_Brief 1_:
Using the text on probation below, please explain in one or two sentences why it matters that probation's legitimacy "has remained in question".
_Brief 2_:
List the three things that, according to the text on probation below, probation claimed it could do or offer when "making its pitch for public support".

Study text START

Overall, community sanctions and measures suffer an underlying legitimacy problem. Unlike the Crown, probation has never become a taken for granted part of the criminal justice system. And its legitimacy has remained in question. And that matters because probation needs other support in order to function well.
But to dig a little bit deeper into the problem, we have to ask another question. How are media misrepresentations and the evidence of probation connected? What is the relationship between these two things? Now, before I answer that question, I wanted to indulge myself by going back to some earlier work.
And in the paper that was subsequently published, I tried to point out that in many jurisdictions, particularly in the United Kingdom, probation had become too centrally preoccupied with advancing its case, with making its pitch for public support on the grounds that it could offer crime control, that it could offer public protection, that it could keep people safe. All of those promises stand on one side of a core dichotomy that exists in every criminal legal system. In these systems, we have to balance the desire to control crime with the necessity of due process and respect for human rights.

Study text END
Data under study START

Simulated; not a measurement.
{"formula": "K3NaRh2O6", "space_group": "C2/m", "property": "electric field gradients and quadrupole couplings", "method": {"name": "r²SCAN", "program": "dft", "known_error": "In our tests on 74 crystals, none a known magnet or with a U, 83 quadrupole couplings lay typically 10% from the measured ones, but small ones can be far off, and in four salts with nearly degenerate d orbitals Fe's Mössbauer splittings were mostly 1.6 to 3 times too large."}, "notes": ["The gradients are for atoms at rest. Vzz is the tensor's principal value of largest size. A coupling is the size of eQVzz/h, for the isotope's tabulated quadrupole moment Q (Stone, IAEA, INDC(NDS)-0833, 2021). A site's number counts its element's sites in the structure's order.", "The gradients are those of the magnetic state, whose order, uneven filling of the orbitals or slight distortion can give a site a gradient or an asymmetry that the structure's symmetry forbids. Where it makes a site's atoms differ, the largest is given. An NQR line leaves out the hyperfine field of that order, which would split it.", "The remaining notes are on the crystal's structure and ground state.", "Without a U, r²SCAN can turn an insulating oxide or halide with moments into a metal.", "r²SCAN can give a metal moments that are too large, or that the real one lacks, and can choose the wrong order."], "caution": "The crystal's structure or ground state is in some doubt; see the notes after the results.", "structure": {"cell": {"a": 5.533, "b": 9.581, "c": 6.18, "beta": 107.49}, "sites": [["K", "2a", 0, 0, 0], ["K", "4g", 0, 0.3418, 0], ["Na", "2d", 0, 0.5, 0.5], ["Rh", "4h", 0, 0.1669, 0.5], ["O", "4i", 0.1888, 0, 0.6763], ["O", "8j", 0.2464, 0.3139, 0.6794]], "relaxed_in": "r²SCAN", "starting_structure": "a calculated one from the Open Quantum Materials Database"}, "values": {"sites": {"K1": {"Vzz_1e21_V_per_m2": -7.19, "asymmetry": 0.13, "isotope": "39K", "quadrupole_coupling_size_MHz": 10.5, "highest_NQR_line_MHz": 5.25}, "K2": {"Vzz_1e21_V_per_m2": -6.24, "asymmetry": 0.12, "isotope": "39K", "quadrupole_coupling_size_MHz": 9.1, "highest_NQR_line_MHz": 4.56}, "Na": {"Vzz_1e21_V_per_m2": 1.39, "asymmetry": 0.12, "Vzz_axis": "at 65° to its shortest bond (to O)", "isotope": "23Na", "quadrupole_coupling_size_MHz": 3.48, "highest_NQR_line_MHz": 1.75}, "Rh": {"Vzz_1e21_V_per_m2": -6.75, "asymmetry": 0.09}, "O1": {"Vzz_1e21_V_per_m2": -8.98, "asymmetry": 0.68, "isotope": "17O", "quadrupole_coupling_size_MHz": 5.56, "highest_NQR_line_MHz": 1.55}, "O2": {"Vzz_1e21_V_per_m2": -8.83, "asymmetry": 0.66, "isotope": "17O", "quadrupole_coupling_size_MHz": 5.47, "highest_NQR_line_MHz": 1.53}}}, "ground_state": {"method": "r²SCAN", "program": "dft", "energy_above_hull_meV_per_atom": 3, "magnetic_order": "antiferromagnetic", "kind_of_order_is_decided_in_this_method": false}, "notes_on_the_results": {"notes": ["At K1, K2, Rh, O1 and O2, a coarser mesh of k-points may change the gradient by up to a quarter, or by 0.04 × 10²¹ V/m² where it is small.", "The remaining notes are on the crystal's structure and ground state.", "The magnetic order is undecided, since the lowest states are too close to rank with confidence.", "The ground state leaves out spin–orbit coupling, which is strong on Rh, and can change or remove the moments, and with them the order and any gap."]}, "run_times": {"this_property": ["r²SCAN single point with electric field gradients, 2 runs (24 atoms, spin-polarised): 94 s (288 k-points) and 5.1 min (720 k-points) on 16 vCPUs (Intel Xeon)."]}}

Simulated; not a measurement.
{"formula": "Zr3NbZn2", "space_group": "P4/mmm", "property": "Bader charges", "method": {"name": "r²SCAN, with Bader's analysis of the density", "program": "our DFT code", "known_error": "In our tests on over 100 crystals, our DFT code's and VASP's mean charges of an element differed by 0.01 e in the median, and by about 0.3 e at most, in perchlorates, where our DFT code's match a calculation with all the electrons."}, "notes": ["Sites are numbered by element in the order of the structure's list, and are given only where an element's atoms differ by 0.05 e or more.", "A Bader charge is not an oxidation state: in a salt it's usually smaller, and in an alloy it also counts how the atoms share the space.", "Our own script averages the atoms' charges, and gives any maximum of the density on a bond between two like atoms of a non-metal or metalloid to those atoms.", "Electrons between the atoms, as in an electride, count as an atom's unless the density has a maximum there."], "values": {"mean_charges_e": {"Zr": 0.95, "Nb": -0.74, "Zn": -1.06}, "charges_of_unlike_sites_e": {"Zr1": 1.06, "Zr2": 0.9}, "mean_basin_volumes_Å3": {"Zr": 17.2, "Nb": 22.5, "Zn": 20.3}}, "structure": {"cell": {"a": 3.407, "c": 9.883}, "sites": [["Zr", "1a", 0, 0, 0], ["Zr", "2g", 0, 0, 0.3307], ["Nb", "1d", 0.5, 0.5, 0.5], ["Zn", "2h", 0.5, 0.5, 0.1658]], "relaxed_in": "r²SCAN", "starting_structure": "a calculated one from the Alexandria database"}, "ground_state": {"method": "r²SCAN", "program": "our DFT code", "energy_above_hull_meV_per_atom": 44, "magnetic_order": "none"}, "run_times": {"this_property": ["Our DFT code, r²SCAN single point with Bader charges (6 atoms, 768 k-points): 22 s on 4 vCPUs (AMD EPYC)."]}}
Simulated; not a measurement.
{"formula": "GdHPo", "space_group": "P-6m2", "property": "effective masses", "method": {"name": "r²SCAN without spin–orbit coupling or phonons, as the bare bands' conductivity masses, averaged over each edge's carriers at 300 K", "program": "The DFT code and BoltzTraP2 26.3.1", "known_error": "We have no test on magnets, whose masses depend strongly on the functional."}, "notes": ["A carrier's mass is the harmonic mean over directions.", "The distance to the next band is the least at one k-point, among the states within 0.1 eV of the edge.", "Spin–orbit coupling on its heavy atoms can change the masses markedly.", "The moments are held in their order, which a real crystal may have lost at 300 K. Another order, even of nearly the same energy, can halve or double a heavy mass.", "The remaining notes are on the crystal's structure and ground state.", "Nearly all the compounds of Po from which the hull is built are copies of like elements' compounds, so a missing competing phase is likelier than usual.", "Without spin–orbit coupling, the gap in r²SCAN of a compound of Pb, Bi or Po can be far wider than the real one, as it is in PbTe and Bi₂Te₃.", "With spin–orbit coupling a gap in r²SCAN is usually too narrow, so it needn't be nearer the real one than the gap without.", "r²SCAN can choose the wrong magnetic order, or give one to a crystal that really has none."], "caution": "Some of these results are doubtful; see the notes after them.", "values": {"electron_mass_mₑ": 2.4, "electron_masses_by_direction_mₑ": {"in the ab plane": 3.5, "along c": 1.4}, "electron_density_of_states_mass_mₑ": 5.4, "effective_density_of_conduction_states_at_300_K_per_cm3": 3.1e+20, "distance_to_the_next_conduction_band_of_its_spin_eV": 0.12, "hole_mass_mₑ": 0.55, "hole_masses_by_direction_mₑ": {"in the ab plane": 0.41, "along c": 2.0}, "hole_density_of_states_mass_mₑ": 1.0, "effective_density_of_valence_states_at_300_K_per_cm3": 2.5e+19, "distance_to_the_next_valence_band_of_its_spin_eV": 0.0}, "structure": {"cell": {"a": 4.104, "c": 4.398}, "sites": [["Gd", "1a", 0, 0, 0], ["H", "1c", "1/3", "2/3", 0], ["Po", "1f", "2/3", "1/3", 0.5]], "relaxed_in": "r²SCAN", "starting_structure": "a guess, made by putting other elements into another crystal's structure, with its cell estimated from like compounds, by learned potentials and a fit to DFT's volumes"}, "ground_state": {"method": "r²SCAN", "program": "dft", "energy_above_hull_meV_per_atom": 0, "magnetic_order": "antiferromagnetic"}, "notes_on_the_results": {"notes": ["HSE06 puts a band edge in another valley, so the masses may differ from these.", "The magnetic cell is twice as large as the crystal's primitive cell. That folds the bands, so the next band can be the same one, brought from another wavevector."]}, "run_times": {"this_property": ["r²SCAN single point with band energies, 3 runs (6 atoms, 405 k-points, spin-polarised): from 51 s (bands at 1 k-point) to 81 s (bands at 49 k-points) on 4 vCPUs (Intel Xeon), summing to 3.2 min.", "r²SCAN single point with band energies, 4 runs (6 atoms, 405 k-points, spin-polarised): from 31 s (bands at 128 k-points) to 73 s (bands at 320 k-points) on 16 vCPUs (Intel Xeon), summing to 3.3 min.", "BoltzTraP2, band interpolation and Boltzmann transport (6 atoms, 28 bands, 334 irreducible k-points): 60 s on 4 vCPUs (AMD EPYC).", "Together these used 69 vCPU-minutes."]}}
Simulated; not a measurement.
{"formula": "Ca2C3", "space_group": "Fdd2", "property": "electric field gradients and quadrupole couplings", "method": {"name": "r²SCAN", "program": "dft", "known_error": "In our tests on 74 crystals, 83 quadrupole couplings of various elements lay typically 10% from the measured ones, and within 25% four times in five, though small ones can be far off."}, "notes": ["The gradients are for atoms at rest. Vzz is the tensor's principal value of largest size. A coupling is the size of eQVzz/h, for the isotope's tabulated quadrupole moment Q (Stone, IAEA, INDC(NDS)-0833, 2021). A site's number counts its element's sites in the structure's order.", "The remaining notes are on the crystal's structure and ground state.", "The gap in r²SCAN is typically 20 to 30% too narrow, by our tests."], "caution": "Some of these results are doubtful; see the notes after them.", "values": {"sites": {"Ca": {"Vzz_1e21_V_per_m2": -3.11, "asymmetry": 0.85, "Vzz_axis": "at 20° to its shortest bond (to C)", "isotope": "43Ca", "quadrupole_coupling_size_MHz": 3.06, "highest_NQR_line_MHz": 0.606}, "C1": {"Vzz_1e21_V_per_m2": -4.41, "asymmetry": 0.18}, "C2": {"Vzz_1e21_V_per_m2": -1.54, "asymmetry": 0.7}}}, "structure": {"cell": {"a": 11.87, "b": 14.016, "c": 3.869}, "sites": [["Ca", "16b", 0.0424, 0.1581, 0], ["C", "8a", 0, 0, 0.2702], ["C", "16b", 0.1113, 0.4923, 0.7459]], "relaxed_in": "r²SCAN", "starting_structure": "a calculated one from the Alexandria database"}, "ground_state": {"method": "r²SCAN", "program": "dft", "energy_above_hull_meV_per_atom": 143, "magnetic_order": "none"}, "notes_on_the_results": {"notes": ["Where the asymmetry is near 1, Vzz's sign and axis say little.", "The remaining notes are on the crystal's structure and ground state.", "Started from a learned potential's guess instead, DFT relaxes the crystal into another form, with space group Fdd2 and 15.94 Å³ per atom, which is 85 meV per atom lower.", "The crystal lies 143 meV per atom above another structure of this formula, one from our own calculations in space group C2/m."]}, "run_times": {"this_property": ["r²SCAN single point with electric field gradients (10 atoms, 375 k-points): 23 s on 4 vCPUs (Intel Xeon)."]}}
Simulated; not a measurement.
{"formula": "ScHf2Te4", "space_group": "C2/m", "property": "plasma frequency and Fermi velocity", "method": {"name": "r²SCAN+rVV10", "program": "The DFT code and BoltzTraP2 26.3.1", "known_error": "In our tests on 28 metals, its plasma frequencies missed the measured ones by 13% in the median and were mostly too high, most of all in the magnets Fe and FeSn, at 1.7 and 2.6 times the measured."}, "notes": ["BoltzTraP2 interpolated the bands from 296 irreducible k-points. The sums over the Fermi surface are at 300 K, without spin–orbit coupling. The plasma frequency is Drude's, unscreened. All electrons are taken to have one mean free path λ, which isn't calculated. Correlations that make electrons heavier are left out."], "structure": {"cell": {"a": 15.172, "b": 3.932, "c": 7.088, "beta": 117.11}, "sites": [["Sc", "2a", 0, 0, 0], ["Hf", "4i", 0.2505, 0, 0.2989], ["Te", "4i", 0.1071, 0, 0.4532], ["Te", "4i", 0.3635, 0, 0.033]], "relaxed_in": "r²SCAN+rVV10", "starting_structure": "a calculated one from the Alexandria database"}, "values": {"plasma_frequency_eV": 2.4, "rms_fermi_velocity_1e5_m_per_s": 3.67, "resistivity_times_mean_free_path_1e-16_ohm_m2": 33.3, "lowest_plasma_frequency_eV": 1.43, "highest_plasma_frequency_eV": 2.97, "resistivity_times_mean_free_path_along_best_axis_1e-16_ohm_m2": 21.3, "resistivity_times_mean_free_path_along_worst_axis_1e-16_ohm_m2": 84.1}, "ground_state": {"method": "r²SCAN+rVV10", "program": "dft", "energy_above_hull_meV_per_atom": 9, "magnetic_order": "none"}, "notes_on_the_results": {"notes": ["The plasma frequency is 2.97 eV along b, 2.51 at 15° from the normal to the ab plane and 1.43 at 15° from a, with a root mean square of 2.40. On their own k-mesh, these sums have 0.44 states per eV and atom at the Fermi level.", "The resistivity times λ is 21.3 × 10⁻¹⁶ Ω m² along b, 32.0 at 10° from the normal to the ab plane and 84.1 at 10° from a, with a harmonic mean of 33.3."]}, "run_times": {"this_property": ["r²SCAN+rVV10 single point with band energies, 3 runs (7 atoms, 240 k-points): from 11 s (bands at 112 k-points) to 21 s (bands at 320 k-points) on 16 vCPUs (AMD EPYC), summing to 46 s.", "BoltzTraP2, band interpolation and Boltzmann transport, 2 runs (7 atoms, 3 bands): 3 s (112 irreducible k-points) and 3 s (296 irreducible k-points) on 4 vCPUs (Intel Xeon).", "Together these used 13 vCPU-minutes."]}}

Data under study END

_Exercise output 1_:
It matters because probation needs other support in order to function well.

_Exercise output 2_:
- Offer crime control
- Offer public protection
- Keep people safe